# INSTRUCTIONS FOR THE TASK
From the essay on fragile states and the SDGs below, please list the interdependent issues that it says a traditional economic development agenda in developing countries focuses on.
====== TEXT
This essay is part of “The SDG second half: Ideas for doing things differently.” 

In 2023, concurring economic, social, and environmental crises are disproportionately affecting fragile states, creating a grim outlook for achieving the SDGs by 2030. The Global Peace Index Report for 2022 indicates deteriorating global peacefulness since 2014, with a growing gap between the most peaceful and least peaceful countries. SDG progress has been either stagnating or declining in more than half of the fragile states. Poverty and insecurity are on the rise in conflict-affected and fragile countries, where 20 percent of the global share of those in extreme poverty live; this is expected to rise to more than 50 percent by 2023. In addition, fragile countries are not on track with SDGs related to hunger, good health, and gender.  

During the second half of the SDG era, the international community must take more risks than it does in traditional development processes if conflict-affected and fragile countries are to make more SDG gains.  

A traditional economic development agenda in developing countries focuses on interdependent issues like growth, governance, poverty reduction, better services, and infrastructure. However, development is reversible and fragile in the occurrence of shocks. Resilience depends largely on the strength of the institutions. The g7+ group of conflict-affected countries advocated strongly, and successfully, for the New Deal principles, established in 2011, to be incorporated into the 2030 Agenda and the SDGs: peace-building and state-building goals (PSGs), engagement to support country-owned and -led pathways out of fragility, and commitments to results.
============
====== AVAILABLE DATA
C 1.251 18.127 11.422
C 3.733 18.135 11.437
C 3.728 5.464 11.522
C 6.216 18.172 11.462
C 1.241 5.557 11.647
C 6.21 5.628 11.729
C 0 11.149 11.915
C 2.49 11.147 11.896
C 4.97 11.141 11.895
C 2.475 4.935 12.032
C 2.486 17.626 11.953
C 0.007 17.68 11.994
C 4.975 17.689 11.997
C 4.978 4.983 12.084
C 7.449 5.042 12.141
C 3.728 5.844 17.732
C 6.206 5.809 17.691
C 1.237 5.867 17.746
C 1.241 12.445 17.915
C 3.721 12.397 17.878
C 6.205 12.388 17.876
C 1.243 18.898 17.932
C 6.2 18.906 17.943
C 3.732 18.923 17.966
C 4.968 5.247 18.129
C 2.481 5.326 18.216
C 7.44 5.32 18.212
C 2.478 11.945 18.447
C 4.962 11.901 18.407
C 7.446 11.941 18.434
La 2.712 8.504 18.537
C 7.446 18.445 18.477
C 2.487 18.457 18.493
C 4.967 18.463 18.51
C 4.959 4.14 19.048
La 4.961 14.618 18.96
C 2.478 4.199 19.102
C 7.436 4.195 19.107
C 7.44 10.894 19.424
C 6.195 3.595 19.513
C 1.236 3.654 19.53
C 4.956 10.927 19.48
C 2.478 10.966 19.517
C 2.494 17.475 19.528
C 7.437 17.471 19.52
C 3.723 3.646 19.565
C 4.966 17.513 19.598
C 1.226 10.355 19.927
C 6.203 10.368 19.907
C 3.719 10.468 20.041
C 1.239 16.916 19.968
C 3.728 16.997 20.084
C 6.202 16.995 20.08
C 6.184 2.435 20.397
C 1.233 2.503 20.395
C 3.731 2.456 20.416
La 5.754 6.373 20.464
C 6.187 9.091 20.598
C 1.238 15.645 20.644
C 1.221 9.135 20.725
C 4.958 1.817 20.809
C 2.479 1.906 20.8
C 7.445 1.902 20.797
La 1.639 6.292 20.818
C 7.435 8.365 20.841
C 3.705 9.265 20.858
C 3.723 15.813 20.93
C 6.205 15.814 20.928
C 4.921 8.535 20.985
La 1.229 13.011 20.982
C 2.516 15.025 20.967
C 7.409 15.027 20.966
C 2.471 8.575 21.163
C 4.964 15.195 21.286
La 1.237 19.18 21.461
============
# OUTPUT OF THE EXERCISE
- growth
- governance
- poverty reduction
- better services
- infrastructure